I'll check it out, for sure. Can you also explain how media-typer does not parse correctly as well? Open a bug report, perhaps?

moll commented 10 years ago

Sorry, I don't recall media-typer that well. I think it wasn't a proper type class and was based on the more restrictive media type syntax (i.e died on */*) which meant it couldn't be used to pre-parse media type patterns.

After having tried all of those media type libraries on NPM and having spent quite some of time reviewing them, I was just frustrated. I didn't see any that in my opinion had quality in them. Just some code thrown against the wall. I might've used media-typer initially for parsing, but the too restrictive token regexp had me rewrite that last part, too.

It probably also ignored inherited properties in parameters, which is my pet peeve fight against accidental complexity. :-P I'll have none of that sometime-works/sometimes-doesn't handling of inherited properties in my code. ;)

dougwilson commented 10 years ago

I think it wasn't a proper type class and was based on the more restrictive media type syntax (i.e died on */*)

Ah. You mean, it just doesn't support the types of values that are allowed in the Accept header. Yes, it is really for the Content-Type header, so that makes sense (it's also why it doesn't do , splitting). This is actually the reason it's not used in this library, as this library needs a parser that is made for the Accept header, haha.

I didn't see any that in my opinion had quality in them. Just some code thrown against the wall.

This is one of the biggest problems in Node.js land, and was the whole reason jshttp was founded. Sadly there are some library (even this one) that got pulled in that are not really up to the quality they should be, but they were ones that authors volunteered to the org and there hasn't yet been time to clean them up.
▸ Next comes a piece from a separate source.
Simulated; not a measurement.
{"formula": "C16H8O10V2", "space_group": "I4_122", "property": "relaxed structure and formation energy", "method": {"name": "r²SCAN+rVV10", "program": "dft", "known_error": "On molecular and organic crystals with hydrogen in our tests, none with a Hubbard U, it put 14 formation energies 0.1 eV per atom below their measured enthalpies, and made volumes 5% too small, on average. Its competing phases and elements may have used any of our builds. Put on one zero, their energies agreed within 0.13 meV per atom in nine of ten, but about one magnetic run in fifty ended in another state."}, "notes": ["The hull is built from a list of measured and predicted phases of these elements, in the same method. Most of those were relaxed by a learned potential and then loosely by DFT, which in a few left the potential's cell as it was.", "In our tests the cohesive energies of 22 transition metals missed by 0.4 eV per atom on average, and a compound carries its elements' errors in proportion.", "The formation energy leaves out zero-point energy, which matters with so much hydrogen.", "An organic compound can lie far above the hull and still keep, since its bonds change only over high barriers.", "The groups are judged by their atoms' distances, and leave out bonds to metals.", "A label such as H1 counts that element's sites, in the structure's order.", "The formation energy is relative to bcc V, H₂ molecules, graphite and O₂ molecules.", "Our list of phases has no other structure of this formula, so none was compared.", "Without a U, the gap in r²SCAN+rVV10 of a compound with moments on an open d shell can be several times too narrow.", "r²SCAN+rVV10 can choose the wrong magnetic order, or give one to a crystal that really has none."], "structure": {"cell": {"a": 15.106, "c": 12.076}, "sites": [["V", "8e", 0.1896, 0.8104, 0], ["H", "8c", 0, 0, 0.1165], ["H", "8f", 0.6874, 0.25, 0.125], ["H", "16g", 0.0664, 0.6258, 0.8276], ["C", "8c", 0, 0, 0.2061], ["C", "8c", 0, 0, 0.439], ["C", "16g", 0.0382, 0.5695, 0.8703], ["C", "16g", 0.0403, 0.5684, 0.9856], ["C", "16g", 0.0886, 0.64, 0.0449], ["O", "8f", 0.7512, 0.25, 0.125], ["O", "16g", 0.103, 0.7108, -0.0078], ["O", "16g", 0.1138, 0.6234, 0.1423]], "relaxed_in": "r²SCAN+rVV10", "before_relaxation": {"source": "a measured one from the Crystallography Open Database", "space_group": "I4_122", "cell": {"a": 15.121, "c": 12.068}, "sites": [["V", "8e", 0.183, 0.817, 0], ["H", "8c", 0, 0, 0.118], ["H", "8f", 0.6848, 0.25, 0.125], ["H", "16g", 0.0714, 0.6203, 0.8283], ["C", "8c", 0, 0, 0.205], ["C", "8c", 0, 0, 0.436], ["C", "16g", 0.0408, 0.5686, 0.8718], ["C", "16g", 0.0408, 0.5686, 0.9873], ["C", "16g", 0.0886, 0.6366, 0.0472], ["O", "8f", 0.7492, 0.25, 0.125], ["O", "16g", 0.1054, 0.7086, 0.0013], ["O", "16g", 0.1129, 0.6228, 0.1446]]}}, "values": {"formation_energy_eV_per_atom": -0.745, "energy_above_hull_meV_per_atom": 175, "cohesive_energy_eV_per_atom": 5.76, "band_gap_eV": 1.01, "gap_is_direct": true, "least_direct_gap_eV": 1.01, "density_g_per_cm3": 1.11, "volume_Å3_per_atom": 19.14, "magnetic_order": "antiferromagnetic", "kind_of_order_is_decided_in_this_method": true, "net_moment_μB_per_formula_unit": 0.0, "covalent_groups_of_non_metals_per_formula_unit": {"C16H6O8": 1, "OH": 2}, "dimensions_of_bonding": 3, "is_polar": false, "nearest_neighbours_Å": {"H–O": 0.96, "H–C": 1.08, "C–O": 1.26, "C–C": 1.39, "V–O": 1.98}, "neighbours": {"V": "6 O (2 at 1.98 and 4 at 2.00 Å) [VO₆ octahedron, angles 81 to 100°]", "H1 and H3": "1 C at 1.08 Å", "H2": "1 O at 0.96 Å", "C1 and C3": "1 H at 1.08 Å and 2 C at 1.39 Å (C–C–C 119 to 121°)", "C2 and C4": "3 C at 1.39 to 1.49 Å", "C5": "2 O at 1.26 Å (126° apart) and 1 C at 1.49 Å", "O1": "1 H at 0.96 Å and 2 V at 1.98 Å (V–O–V 126°)", "O2 and O3": "1 C at 1.26 Å and 1 V at 2.00 Å (C–O–V 133 to 137°)"}, "shortest_distances_of_other_pairs_Å": {"V–V": 3.53}, "lowest_mixture_of_other_formulas": [{"formula": "C", "share_of_atoms": 0.412}, {"formula": "H2O", "space_group": "R-3", "share_of_atoms": 0.306, "formation_energy_eV_per_atom": -1.067, "structure_is_from": "the Materials Project"}, {"formula": "V3O5(OH)", "space_group": "P2_1/c", "share_of_atoms": 0.185, "formation_energy_eV_per_atom": -2.485, "structure_is_by_analogy": true}, {"formula": "CO2", "space_group": "Pa-3", "share_of_atoms": 0.097, "formation_energy_eV_per_atom": -1.384, "structure_is_from": "the Materials Project"}], "energy_above_that_mixture_meV_per_atom": 175}, "measured": ["Measured at 7 K: a = 15.121 Å and c = 12.068 Å (Han et al., Journal of the American Chemical Society, 2021; COD 4135627). The relaxed volume is 0.1% smaller. In the measured cell, the relaxed fractional coordinates put every atom within 0.15 Å of its measured place."], "notes_on_the_results": {"notes": ["DFT reaches this structure both by itself and after a learned potential has taken the relaxation's first steps. No distortion of lower symmetry was looked for, except any that an order of spins or orbitals brings, so the crystal may be unstable against one.", "Through its 6 O, V shares corners with 2 V (V–O–V 126°). That count leaves out C.", "The band gap is direct, at the zone-boundary point k = (0.5, 0.5, 0). The conduction bands are as low at Γ, to within 0.01 eV. Here k is in the reciprocal axes of the conventional cell."]}, "run_times": {"relaxation_and_ground_state": ["The learned potential PET-OMat, first guess at the structure, which DFT may not use (72 atoms): 25 s on 4 vCPUs (AMD EPYC).", "r²SCAN+rVV10 single point, 13 runs: from 16 s (72 atoms, 3×3×3 k-mesh, light settings) to 70 s (144 atoms, 12 k-points, spin-polarised, light settings) on 16 vCPUs (AMD EPYC), summing to 9.9 min.", "r²SCAN+rVV10 relaxation, 3 runs (72 atoms, spin-polarised): from 44 s (2×2×2 k-mesh, 6 steps) to 95 s (3×3×3 k-mesh, 8 steps) on 16 vCPUs (AMD EPYC), summing to 3.1 min.", "r²SCAN+rVV10 single point, 2 runs (spin-polarised, light settings): 2.5 min (72 atoms, 3×3×3 k-mesh) and 5.7 min (144 atoms, 12 k-points) on 16 vCPUs (AMD EPYC).", "r²SCAN+rVV10 single point with band energies, 2 runs (72 atoms, 3×3×3 k-mesh, spin-polarised): 1.9 min (bands at 28 k-points) and 2.6 min (bands at 37 k-points) on 16 vCPUs (AMD EPYC).", "Together these used 6.9 vCPU-hours."]}}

It probably also ignored inherited properties in parameters, which is my pet peeve fight against accidental complexity. :-P I'll have none of that sometime-works/sometimes-doesn't handling of inherited properties in my code. ;)

Hm, what does that mean? You're talking about the .format function not looking at stuff in the prototype chain of the passed-in object?

moll commented 10 years ago

Ah. You mean, it just doesn't support the types of values that are allowed in the Accept header.

Sorry, "type" was an overloaded term there. By type class I meant an instance of a class (or child of a prototype in JavaScript parlance) that acts as a native type. One you can do instanceof checks on and one that has toString, toJSON and other functions.

dougwilson commented 10 years ago

oooo, lol. So you means that it's because it returns a plain object instead of something that's more useful and has methods, etc.

moll commented 10 years ago

Hm, what does that mean? You're talking about the .format function not looking at stuff in the prototype chain of the passed-in object?

Yeah. obj.subtype in https://github.com/jshttp/media-typer/blob/master/index.js does take inheritance into account, Object.keys later on doesn't. Damn I hate Object.keys. The perfect function to create inconsistencies in JavaScript. That, and soon to be Object.assign. Bullet, meet feet.

oooo, lol. So you means that it's because it returns a plain object instead of something that's more useful and has methods, etc.

Yep .That particular one wasn't an objective criticism. Type classes are just something I find convenient to work with. Primarily toString and toJSON. The rest can be "static" functions for all I care. I just threw match in there with MediumType for good measure.

moll commented 10 years ago

This is actually the reason it's not used in this library, as this library needs a parser that is made for the Accept header, haha.

Oh, yeah. That's why I had to reimplement that bit as well. That parser would have to understand the syntax of a media type to properly handle embedded commas. ^_^

MediumType's does. :sunglasses: